In the village of Obcha, located in western Georgia, there’s seven acres of land where indigenous grapes grow without pesticides or fertilizers. The juice ferments inside traditional clay pots buried into the ground, called qvervi. Little is added over the next several months as the juice transforms into wine.
The result is Baia’s Wine – one of the most coveted labels coming out of Georgia today. It’s helmed by 25-year-old Baia Abuladze, a fourth-generation winemaker who grew up on the family farm, attended college in Tbilisi and started making her own wine just four years ago. She was named to Forbes’ 2019 30 Under 30 Europe list on Tuesday.
“I follow the old traditional methods and rules. They knew what to do and how important the land is,” says Abuladze, whose grandfather taught her to prune vines and pick grapes according to the moon cycle, a practice common among biodynamic winemakers today. “It’s really powerful to follow the moon. We do not have special equipment and other processes like stabilization by adding chemicals to fall back on.”
Abuladze sells four varieties that are all native to the region in Georgia, called Imereti, which is cooler and more humid than Georgia’s more well-traveled wine region, Kakheti. There’s two whites from tistska and tsolikouri grapes, as well as a red from otskhanuri sapere. But Abuladze is probably best-known for her krakhuna blend, which is macerated with the grape skins on for 15 days, giving the wine a deep orange hue.

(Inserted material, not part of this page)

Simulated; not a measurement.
{"formula": "Ni2AuIn4", "space_group": "R-3m", "property": "relaxed structure and formation energy", "method": {"name": "r²SCAN", "program": "dft", "known_error": "On alloys and other crystals with few anions or none in our tests, it missed measured formation enthalpies by 0.05 eV per atom and volumes by 1.5% on average. Its competing phases and elements may have used any of our builds. Put on one zero, their energies agreed within 0.13 meV per atom in nine of ten, but about one magnetic run in fifty ended in another state."}, "notes": ["A learned potential took the relaxation's first steps, and DFT finished it. No distortion of lower symmetry was looked for, except any that an order of spins or orbitals brings, so the crystal may be unstable against one.", "The values with spin–orbit coupling rest on a further run, with no atom moved. All the others leave it out.", "The hull is built from a list of measured and predicted phases of these elements, in the same method. Most of those were relaxed by a learned potential and then loosely by DFT, which in a few left the potential's cell as it was.", "In our tests the cohesive energies of 22 transition metals missed by 0.4 eV per atom on average, and a compound carries its elements' errors in proportion.", "The states at the Fermi level are averaged over about 0.1 eV.", "A label such as In1 counts that element's sites, in the structure's order.", "The formation energy is relative to ferromagnetic fcc Ni, fcc Au and tetragonal In.", "Our list of phases has no other structure of this formula, so none was compared."], "structure": {"cell": {"a": 4.203, "c": 27.035}, "sites": [["Ni", "6c", 0, 0, 0.0972], ["Au", "3a", 0, 0, 0], ["In", "6c", 0, 0, 0.1986], ["In", "6c", 0, 0, 0.3902]], "relaxed_in": "r²SCAN", "before_relaxation": {"source": "a calculated one from the Alexandria database", "space_group": "R-3m", "cell": {"a": 4.264, "c": 27.37}, "sites": [["Ni", "6c", 0, 0, 0.0973], ["Au", "3a", 0, 0, 0], ["In", "6c", 0, 0, 0.1989], ["In", "6c", 0, 0, 0.3899]]}}, "values": {"formation_energy_eV_per_atom": -0.173, "energy_above_hull_meV_per_atom": 88, "cohesive_energy_eV_per_atom": 3.36, "band_gap_eV": 0.0, "states_at_fermi_level_per_eV_per_atom": 0.44, "unenhanced_sommerfeld_coefficient_mJ_per_K2_per_mol_of_atoms": 1.05, "density_g_per_cm3": 9.32, "volume_Å3_per_atom": 19.69, "magnetic_order": "none", "formation_energy_with_spin_orbit_eV_per_atom": -0.179, "band_gap_with_spin_orbit_eV": 0.0, "states_at_fermi_level_with_spin_orbit_per_eV_per_atom": 0.45, "dimensions_of_bonding": 3, "is_polar": false, "nearest_neighbours_Å": {"Ni–Au": 2.63, "Ni–In": 2.63}, "neighbours": {"Ni": "1 Au at 2.63 Å and 7 In (3 at 2.63, 3 at 2.66 and 1 at 2.74 Å)", "Au": "2 Ni at 2.63 Å and 6 In at 2.87 Å", "In1": "4 Ni (3 at 2.63 and 1 at 2.74 Å) and 6 In (3 at 2.98 and 3 at 3.21 Å)", "In2": "3 Ni at 2.66 Å, 3 Au at 2.87 Å and 3 In at 3.21 Å"}, "lowest_mixture_of_other_formulas": [{"formula": "NiIn", "space_group": "P6/mmm", "share_of_atoms": 0.571, "formation_energy_eV_per_atom": -0.222, "structure_is_from": "the Materials Project"}, {"formula": "AuIn2", "space_group": "Fm-3m", "share_of_atoms": 0.429, "formation_energy_eV_per_atom": -0.312, "structure_is_from": "the Materials Project"}], "energy_above_that_mixture_meV_per_atom": 88}, "notes_on_the_results": {"notes": ["No lower state came from starting with parallel or opposed spins."]}, "run_times": {"relaxation_and_ground_state": ["The learned potential PET-OMat, first guess at the structure, which DFT may not use (7 atoms): 9 s on 4 vCPUs (Intel Xeon).", "r²SCAN single point, 8 runs (7 atoms): from 10 s (81 k-points, spin-polarised) to 22 s (338 k-points, spin-polarised, light settings) on 4 vCPUs (Intel Xeon), summing to 2.0 min.", "r²SCAN single point, 4 runs (14 atoms, spin-polarised, light settings): from 8 s (169 k-points) to 43 s (196 k-points) on 16 vCPUs (Intel Xeon), summing to 89 s.", "r²SCAN relaxation (7 atoms, 338 k-points, 5 steps): 20 s on 4 vCPUs (Intel Xeon).", "r²SCAN relaxation (7 atoms, 722 k-points, 5 steps): 13 s on 16 vCPUs (Intel Xeon).", "r²SCAN single point with band energies (7 atoms, 392 k-points, bands at 180 k-points): 32 s on 4 vCPUs (Intel Xeon).", "r²SCAN single point with density of states (7 atoms, 196 k-points, 1,568-point k-mesh for the density of states): 16 s on 4 vCPUs (Intel Xeon).", "r²SCAN+SOC single point with density of states (7 atoms, 196 k-points, 1,568-point k-mesh for the density of states): 26 s on 16 vCPUs (Intel Xeon).", "Together these used 47 vCPU-minutes."]}}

She produced just 7,500 bottles in 2018, and started exporting the bulk to the U.S. last February. Most ends up in D.C., where it is sold at some of the buzziest tables in the capital, from Maydan (Bon Appetit no. 2 Best New Restaurant in America 2018) and Himitsu (ranked no. 4 in D.C. by Washington Post critic Tom Sietsema). Himitsu cofounder and beverage director Carlie Steiner says the wine is “unlike anything I’ve ever had, flavor-profile wise.”
“Georgians have been making natural, biodynamic wine decades before it became a trend. Her wine is an exemplary wine that balances tradition with new-age approachability,” says Steiner, who herself is an alum of the Forbes 2018 30 Under 30 Food and Drink list. “Its bouquet bursts with thyme and soft herbs and it drinks with a savoriness and salinity perfect for the food at Himitsu. The wine is self-contained umami.”

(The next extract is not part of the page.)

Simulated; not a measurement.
{"film": "amorphous In–Ga–Zn oxide (In:Ga:Zn = 1:4:1)", "defect": "one added F", "series": "Added F atoms in amorphous In–Ga–Zn oxide (In:Ga:Zn = 1:4:1), from site to site", "method": "Plane-wave PAW DFT in our DFT code, at the one k-point (¼, ¼, ¼) and at the film's own fixed lattice. r²SCAN found the structures, with the middle of a smooth cutoff at 330 eV in the searches and then at 540 eV. HSE06, DD-PBE0 and HISS are single points at those structures, at 510 eV. DD-PBE0 has 1/ε∞ = 0.294 of exact exchange, by the film's calculated ε∞, and HISS is a double range-separated hybrid. An even number of electrons was relaxed without spin, and then tested for a lower magnetic state in r²SCAN, but not in the hybrids. \"HSE06, relaxed\" is no single point, but has each structure converged again in HSE06. At each charge DFT relaxed starting structures about the site. Where a first round of those gave a form of the wanted sort, with an even number of electrons, a learned potential proposed more. The lowest form of that sort was taken, which needn't be the lowest in the cell. Where hops were searched, it then settled, step by step, into any lower minimum that it reaches, with its charge kept, over less than 0.2 eV or before any hop. The film wasn't annealed about it. Only the ion F⁻ was searched, between the film's atoms or in the place of an O that it pushes out. The first starts lay within about 3.5 Å of the chosen O, and were followed wherever they relaxed to. A formation energy has the Fermi level at the same method's conduction edge, counts F from ½F₂ at rest, and has Kumagai and Oba's correction for a charge's images. The edges are from a 2×2×2 mesh through Γ. Electrons that spread over more than a quarter of the atoms are the band's, and give no value. Atoms' charges and spins, lengths and harmonic wavenumbers are r²SCAN's, the last with all but the defect's own atoms held. A free energy adds the ideal gases, those atoms' modes and an O₂'s spin states, less the chosen O's three modes for each O of the film that those atoms include or replace, and no other change in the film's vibrations or edges. To see whether the glass itself had relaxed, each of r²SCAN's forms was undone and relaxed, which can miss a gain. A form one hop away wasn't, and may include one. It's the end of a hop that was recorded, and others may end lower. In, Ga and Zn count as bonded to O, F or N within 2.65, 2.35 and 2.5 Å, and to Cl within 0.35 more. Two anions are bonded within 2.1 Å, or 2.3 with Cl. A metal's count of O leaves out an added O₂. Its bond to O is broken or made if it passes that length by 0.15 Å on both sides. Coordinates are in Å from the middle of the defect's anions, or from the O that has most of a lone hole, as are a form's distances to the chosen site and to other forms. The film's change leaves out any atom that is added or taken out, with its bonds.", "film's_making": "The film is modelled by 8 cubic, periodic and stoichiometric cells of 174 atoms, with no surface and no hydrogen of their own. A learned potential cooled each from a melt, at 10 K/ps from 1,900 to 700 K, at no pressure. r²SCAN relaxed the cells to zero pressure, though a cube keeps a shear stress of about 1 GPa, and aged them: it put a vacancy (neutral, and +2) or a proton at each O, or a hydride beside each metal atom, relaxed, undid that and relaxed again, and kept any form that was over 0.04 eV lower with no O–O or metal–metal bond. A wider search can still find lower ones. A sputtered or ALD film isn't made so, and its structure may differ.", "known_errors": "At 30 sites of ten such defects in three compositions, r²SCAN's search was repeated with up to twice the starts and other random shakes. Of their 55 forms, 51 kept their energy within 0.05 eV. The other four differed by 0.3 to 0.5 eV (20 to 35% of r²SCAN's mean gap), two each way, so a search can miss a lower form. In cells four times as large, relaxed again in r²SCAN at the lower cutoff and with no new search, 55 formation energies moved by 0.13 eV, and 39 levels by 0.12 (root mean squares; both about 9% of that gap). Those of charged added O, of two holes and of two trapped electrons moved by up to 0.5. At the same structures, 16 r²SCAN levels differed in VASP by 0.04 eV, and 47 formation energies by 0.08 (root mean squares; 3 and 6% of that gap).", "lab_check": "No energy or level of this defect in an amorphous film was compared with a measurement, so those and their trends with composition are unchecked. In crystals, the enthalpies of making ZnF₂ and GaF₃ from their metals' oxides and F₂, with O₂ given off, were compared with measured ones, at 298 K and with r²SCAN's harmonic modes. HSE06's were 2.5% off (0.05 eV for each F; a root mean square), within our bar of 0.2 eV, r²SCAN's and DD-PBE0's 3%, and HISS's 6%. HSE06's gap of amorphous InGaZnO₄ is 21% under measured ones, and DD-PBE0's and HISS's are 8 to 9% over.", "cell": {"atoms": "In12 Ga48 Zn12 O102", "side_Å": 12.89, "film's_density_g/cm³": 5.53}, "site": "cell 7, site 161, an O that was chosen at random, apart from its cell's others", "cell's_gap_eV": {"r²SCAN": 1.79, "HSE06": 2.99, "DD-PBE0": 4.14, "HISS": 3.94, "HSE06, relaxed": 3.04}, "calculated_static_permittivity_in_the_correction": 11.9, "charges": [{"charge": "−1", "starting_structures": "45", "it_is": "a fluoride ion", "its_anions": [{"atom": "F", "its_metals_(and_how_many_O_each_has)": "Ga at 1.99 Å (5 O), Zn at 2.08 Å (4 O), Ga at 2.29 Å (4 O)", "Bader_charge_e": -0.81}], "from_the_chosen_site_Å": 5.88, "film's_change": {"furthest_move": "O by 0.30 Å"}, "atoms_within_3.5_Å_xyz": "F 0.00 0.00 0.00; Ga 0.75 -0.85 1.64; Zn 1.65 0.23 -1.25; Ga -1.11 1.54 1.29; O 2.43 -0.09 0.67; O -0.01 0.69 2.51; O -1.00 -1.77 1.64; O -2.53 0.69 0.39; O -1.66 -1.16 -1.71; Ga -1.79 -2.03 -0.09; O -0.12 2.71 0.30; O 1.27 -2.47 0.46; Ga -2.29 0.57 -1.55; O -0.96 1.61 -2.31; O 0.89 -0.30 -2.94; Ga 0.16 2.90 -1.51; O 1.84 2.12 -1.80", "its_own_atoms'_wavenumbers_cm⁻¹": [372, 336, 242], "formation_energy_eV": {"r²SCAN": -3.78, "HSE06": -3.78, "DD-PBE0": -4.34, "HISS": -4.47, "HSE06, relaxed": -3.81}, "of_which_the_images'_correction_in_r²SCAN_eV": 0.13, "to_add_for_a_free_energy_eV": {"against": "1 bar of F₂", "100 °C": 0.34, "250 °C": 0.47, "400 °C": 0.59}}], "note_on_the_runs": "A run of rough relaxations has up to four, with the time of all and the steps of the longest.", "run_times": ["rough r²SCAN relaxations of a search, in our DFT code, 13 runs (174 to 175 atoms): 87 to 1,686 s each on 4 vCPUs (AMD EPYC, Intel Xeon).", "relaxations with a learned potential, and not DFT (175 atoms): 6 s on one shared H100.", "r²SCAN relaxation and single point, in our DFT code (175 atoms): 177 s on 8 vCPUs (AMD EPYC).", "single points in HSE06, DD-PBE0, HISS, with the search for lower states, in our DFT code (175 atoms): 47 s on one H100.", "HSE06 relaxation and single point, in our DFT code (175 atoms): 22 s on one H100.", "r²SCAN force constants by finite differences, in our DFT code, 2 runs (174 to 175 atoms): 234 to 607 s each on 8 vCPUs (AMD EPYC, Intel Xeon).", "the molecule F₂ in each method, with its modes, in our DFT code (2 atoms): 341 s on 8 vCPUs (Intel Xeon).", "rough r²SCAN relaxations of a search, in our DFT code (174 atoms): 8 s on one H200.", "r²SCAN relaxation and single point, in our DFT code (174 atoms): 13 s on one H200.", "single points in HSE06, DD-PBE0, HISS, with the search for lower states, in our DFT code (174 atoms): 37 s on one H200.", "HSE06 relaxation and single point, in our DFT code (174 atoms): 23 s on one H200.", "single points in r²SCAN, HSE06, DD-PBE0, HISS, with the search for lower states, in our DFT code (174 atoms): 114 s on one H200.", "single points in HSE06, with the search for lower states, in our DFT code (174 atoms): 35 s on one H200."]}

Now the question is, can Abuladze keep up with increasing demand? Her family has been steadily adding to its organic farmland, and Abuladze says she soon hopes to purchase another 15 acres to scale up production further. She plans to expand to 9,000 bottles this year. No matter what scale, Abuladze says she will stay true to her roots: “When people live in the village, they sometimes think it’s not a fashionable life. We are the proudest people.”